In Rice’s version, the cocky, seemingly drunk Raymond shuts Boston out 3-0 on three hits.  He got those details wrong as well, and Raymond’s performance was just as incredible without the embellishments.

Bugs Raymond

Bugs Raymond

The Atlanta Constitution said on the day after the game:

“No better than bush leaguers looked the Boston Americans…yesterday afternoon at Piedmont Park, when ‘Bugs’ Raymond came near to scoring a no-hit game against the bean-eating crew, who escaped a shut-out through two errors made by (Morris “Mike”) Jacobs in the eighth inning.

“Score—Atlanta 4, Boston 2.

“’Bugs’ was there with the goods.  Boston hitter after hitter stepped up to the plate, pounded the pan, looked fierce for awhile, and then went the easy out route.

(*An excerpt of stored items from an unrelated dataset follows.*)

transition-state theory on optB88-vdW//r²SCAN+rVV10 (no better than guessing on published processes) run on adsorbate-free W(110) against non-crystalline Si3N4 with 4.3 NH2 and 4.3 NH per square nanometre, initial uptake of tricarbonyl(cycloheptatriene)molybdenum with no inhibitor, partial pressure of the precursor: 10 Pa (remark: r2SCAN+rVV10 missed its lab check on sticking probabilities; first steps on ideal surfaces, not a film's selectivity; one patch of a glass that a learned potential made; the slab has a lower form; this approach missed its lab check on selectivity; uptake on W(110) may be too high) finished: lg of the substrate-to-substrate uptake rate ratio, W(110) divided by Si3N4, T = 150 °C = 12.3, lg of the substrate-to-substrate uptake rate ratio, W(110) divided by Si3N4, T = 250 °C = 11.0, lg of the substrate-to-substrate uptake rate ratio, W(110) divided by Si3N4, T = 350 °C = 10.1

cubic Li3In (Fm-3m) / r²SCAN / formation enthalpy -0.28 eV per atom
2H epsilon-GaSe / r2SCAN+rVV10 / formation enthalpy -0.67 eV per atom [observed: formation enthalpy -159 kJ/mol (298 K)]
orthorhombic YAlS3 (Ama2) / r2SCAN+rVV10 / formation enthalpy -1.79 eV per atom
K3Li2Th3P4 (P-3m1) / r2SCAN+rVV10 / formation enthalpy -1.05 eV per atom
hexagonal RbSrAu4 (P6/mmm) / r²SCAN / formation enthalpy -0.54 eV per atom
orthorhombic Y2SnTe5Se2 (Cmcm) / r2SCAN+rVV10 / formation enthalpy -1.04 eV per atom
rhombohedral MnMoN2 (R3m) / r²SCAN / formation enthalpy -0.64 eV per atom
tetragonal MoO2 (I4_1/amd) / r²SCAN / formation enthalpy -1.92 eV per atom [observed: MoO2 (P21/c): formation enthalpy -588.9 kJ/mol (298 K)]
IrTeI (C2/m) / r2SCAN+rVV10 / formation enthalpy -0.22 eV per atom
KBiS2 (C2/c) / r2SCAN+rVV10 / formation enthalpy -0.90 eV per atom
tetragonal AcMgSnH (P4/nmm) / r2SCAN+rVV10 / formation enthalpy -0.73 eV per atom
tetragonal KAuCdPo2 (I-4m2) / r2SCAN+rVV10 / formation enthalpy -0.42 eV per atom
RbPt4Si4 (I4/m) / r2SCAN+rVV10 / formation enthalpy -0.70 eV per atom
RbNaGa2As2 (P-6m2) / r²SCAN / formation enthalpy -0.47 eV per atom
cubic W3Mo4Mn (Im-3m) / r²SCAN / formation enthalpy 0.04 eV per atom
orthorhombic CsKTeSe2 (Cmc2_1) / r²SCAN / formation enthalpy -0.99 eV per atom
rhombohedral CsSrBi6 (R-3m) / r²SCAN / formation enthalpy -0.30 eV per atom
LaPd2In (P63/mmc) / r²SCAN / formation enthalpy -0.85 eV per atom
BaZr2SnO6 (R3m) / r2SCAN+rVV10 / formation enthalpy -3.17 eV per atom
monoclinic CaPbSb2Br4 (P2_1/m) / r2SCAN+rVV10 / formation enthalpy -1.21 eV per atom
hexagonal Tl3BiF6 (P-6) / r²SCAN / formation enthalpy -2.12 eV per atom
RbAu (P42/nmc) / r²SCAN / formation enthalpy -0.31 eV per atom
Tl2Cu2Sn3Se8 (C2/m) / r²SCAN / formation enthalpy -0.40 eV per atom
Na2Zr(BO3)2 (R-3) / r²SCAN / formation enthalpy -2.80 eV per atom
trigonal CaCdAsH (P3m1) / r²SCAN / formation enthalpy -0.65 eV per atom
monoclinic InSiHSe4 (P2) / r2SCAN+rVV10 / formation enthalpy -0.35 eV per atom
TlSe-type TlInSe2 / r2SCAN+rVV10 / formation enthalpy -0.67 eV per atom
BaHSI (P63mc) / r2SCAN+rVV10 / formation enthalpy -1.48 eV per atom
hexagonal CsScI3 (P6_3/mmc) / r²SCAN / formation enthalpy -1.54 eV per atom
monoclinic PdTh2Te6 (Pm) / r2SCAN+rVV10 / formation enthalpy -1.01 eV per atom
orthorhombic KBr3 (Pbca) / r2SCAN+rVV10 / formation enthalpy -1.03 eV per atom
orthorhombic BaSrGeO4 (Pnma) / r²SCAN / formation enthalpy -2.74 eV per atom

{"compound": "triclinic Ga6InP7", "space_group": "P1, triclinic", "system": "neutral Ga vacancy (VGa) (site 2 of 3), 28-atom cell, from the pure elements", "method": "DFT-LDA", "remark": "doubtful: it includes the strain energy of another functional's geometry", "E_form [eV]": 4.51}
{"compound": "rhombohedral Ga5In3P6As2", "space_group": "R3m, rhombohedral", "system": "neutral In vacancy (VIn) (site 1 of 3), 48-atom cell, from the pure elements", "method": "MS-PBEl", "remark": "doubtful: it includes the strain energy of another functional's geometry", "E_form [eV]": 3.27}
{"compound": "tetragonal Pd2ZrSr", "space_group": "P4/mmm, tetragonal", "system": "neutral Pd vacancy (VPd), 32-atom cell, from the pure elements", "method": "r2SCAN+D3(BJ)", "E_form [eV]": 2.12}
{"compound": "rhombohedral CaGe2P2", "space_group": "R-3m, rhombohedral", "system": "neutral Ar interstitial defect (Ar_i), 35-atom cell", "method": "HSE06 hybrid DFT", "density of electronic states g(E) within roughly 0.4 eV on either side of the Fermi level [states/eV per atom]": 0.086}
{"compound": "hexagonal NbZr3C2N2", "space_group": "P-6m2, hexagonal", "method": "r2SCAN meta-GGA", "volume per atom [Å³/atom]": 12.1}
{"compound": "tetragonal AgBa2O4", "space_group": "I4/mmm, tetragonal", "system": "(001)-oriented surface, 12.9 Å film", "method": "HSE06 hybrid DFT", "density of electronic states g(E) within roughly 0.2 eV on either side of the Fermi level [states/eV per atom]": 0.067}
{"compound": "hexagonal CoNbP", "space_group": "P-62m, hexagonal", "system": "(10-10)-oriented surface, 10.4 Å film", "method": "r2SCAN meta-GGA", "avg. NN distance r_NN [Å]": 2.318, "film thickness t from the outermost nuclear positions [Å]": 9.204, "shortest interatomic distance [Å]": 2.229}
{"compound": "WC-type RuB", "system": "(11-20)-oriented surface, 5.7 Å film", "method": "optPBE-vdW", "surface energy per unit area [J m⁻²]": 3.09}
{"compound": "InPd4BiSb2", "space_group": "Imm2", "method": "vdW-DF-cx", "density of electronic states g(E) within roughly 0.4 eV on either side of the Fermi level [states/eV per atom]": 0.467}
{"compound": "hexagonal ZrO", "system": "(10-11)-oriented surface, 7.8 Å film", "method": "DFT-LDA", "electron work function [eV]": 3.55}
{"compound": "trigonal Ta2Ba3NaO9", "space_group": "P-3m1, trigonal", "method": "DFT-LDA", "density of electronic states g(E) within roughly 0.4 eV on either side of the Fermi level [states/eV per atom]": 0.619}
{"compound": "cubic InIr2Mg", "space_group": "Fm-3m, cubic", "system": "Mg-site Cd (CdMg), 1 in 8", "method": "r2SCAN meta-GGA", "ΔE_sub [eV]": 1.31}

ZrNb2MoS8 [P3m1], neutral S vacancy (site 6 of 8), 36-atom cell by PBEsol+DMFT => largest long-lived d-shell local moment in the paramagnetic state 0.454 μB, maximum short-time (τ = 0) d-shell moment 1.816 μB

DFT results

formula & space group & system & method & result & experiment \\
\hline
TaSiAs & P4/nmm & - & BLYP & electronic DOS in a window of about ±0.2 eV centered on the Fermi energy 0.287 states/eV per atom & - \\
Li4TaBiV2O12 & R3 & - & optB86b-vdW+U & theoretical lowest direct band-gap energy E$_{dir}$ 1.682 eV & - \\
GaVSn2 & R3m & - & rev-vdW-DF2 & atomic volume 21.0 Å3/atom & - \\
In3P2As & I-4m2 & - & PET-OMAD-S (machine-learned potential) & softest optical mode frequency at q = 0 (negative if unstable) 55.14 1/cm & - \\
cubic perovskite rubidium trifluoromanganate & Pm-3m & on the lattice of RbVF3 & PBE & maximum site-projected spin moment 4.494 Bohr magnetons & - \\
LiMg$_6$MnO$_8$ & P4/mmm & - & PBEsol & atomic volume 9.2 Å3/atom & - \\
NbW$_3$ & Cmmm & - & SevenNet-l3i5 (machine-learned potential) & atomic volume 16.7 Å3/atom & - \\
ordered Hf$_{0.5}$Zr$_{0.5}$O$_2$ & P2$_1$/c & - & PBE & density ρ 7.172 g/cm³; average nearest-neighbor distance 2.099 angstrom; lattice constant a 5.859 angstrom; lattice parameter b 4.880 angstrom; c-axis length 5.858 angstrom; cell angle beta (conventional cell) 112.7 degrees & - \\
In$_2$Al$_2$P$_3$As & R3m & - & SevenNet-0 (machine-learned potential) & atomic volume 24.2 Å3/atom & - \\
CuS & P42/mmc & +1.6% uniaxial strain along [100] & MACE-MPA-0 (machine-learned potential) & atomic volume 18.2 Å3/atom & unstrained CuS (P63/mmc): volume 17.01 Å³/atom (diffraction) \\
HfZrTi$_2$Se$_8$ & Pmm2 & +1% biaxial strain in the (001) plane & PBEsol & atomic volume 23.7 Å3/atom & - \\
BaSnO$_2$ & R3m & - & PBEsol & hole eff. mass (directional harmonic avg.) 1.112 m_0 & - \\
Simulation summary

## Si in No. 227, [111] tensile test at a constant confining pressure of 8 GPa, other stresses relaxed, stress and strain measured from the hydrostatically compressed state
r²SCAN results
spacing of the Si-Si neighbours stretched most by the load at 27.5% strain in tension: 2.858 Å

## CoSi2 in Fm-3m, fluorite-type structure, under a constant hydrostatic pressure of 8 GPa, in tension along [100], other stresses relaxed, stress and strain counted from the hydrostatic state
r²SCAN results
remark: run without spin, though a magnetic state lies lower at the highest stress; past the first instability in r2SCAN
spacing of the Si-Si neighbours stretched most by the load at 30% strain in tension: 3.411 Å
spacing of the Si-Si neighbours stretched most by the load at 32.5% strain in tension: 3.476 Å
spacing of the Si-Si neighbours stretched most by the load at 35% strain in tension: 3.542 Å
spacing of the Si-Si neighbours stretched most by the load at 37.5% strain in tension: 3.608 Å
spacing of the Si-Si neighbours stretched most by the load at 40% strain in tension: 3.673 Å
spacing of the Si-Si neighbours stretched most by the load at 42.5% strain in tension: 3.739 Å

“’Bugs’ was in his glory.  It was in the eighth inning before a single hit or run was scored off his delivery

Both Boston hits were ground balls Atlanta shortstop Frank “Whitey” Morse beaten out by  Collins and Myron ”Moose” Grimshaw:

“As inning after inning went by, the Boston sporting writers along with the team began to think of the possibility of defeat, and, about the seventh inning, when it looked strangely like a shutout game, they pulled out their books of excuses and began to look for the proper one to use in Tuesday morning’s newspapers.

“The one finally agreed upon at a conference of all four writers read like this:

“’The eyes of the Boston players were dimmed by the flying moisture from the spit-ball delivery of one ‘Bugs’ Raymond, who let himself out at full steam, while our pitchers were waiting for the opening of the coming season.  It does a major league club good to be beaten every now and then, anyway.”

The Box Score

                 The Box Score

Given Raymond’s alcoholism, there might be some truth Rice’s embellishments although there is no evidence for most of his version.

The performance against Boston was quickly forgotten as Raymond just as quickly wore out his welcome with Manager Billy Smith.  On May 6 he was suspended indefinitely because, as The Constitution put it “(Raymond) looks with delight in wine when it is red.”  On May 31, Atlanta sold Raymond to the Savannah Indians in the South Atlantic leagues. An 18-8 mark there, followed by a 35-11 season with the Charleston Sea Gulls in the same league in 1907, earned Raymond his return to the big leagues with the St. Louis Cardinals.

By 1912, the pitcher, about whom Rice claimed John McGraw said “Even half sober Raymond would have been one of the greatest,” was dead.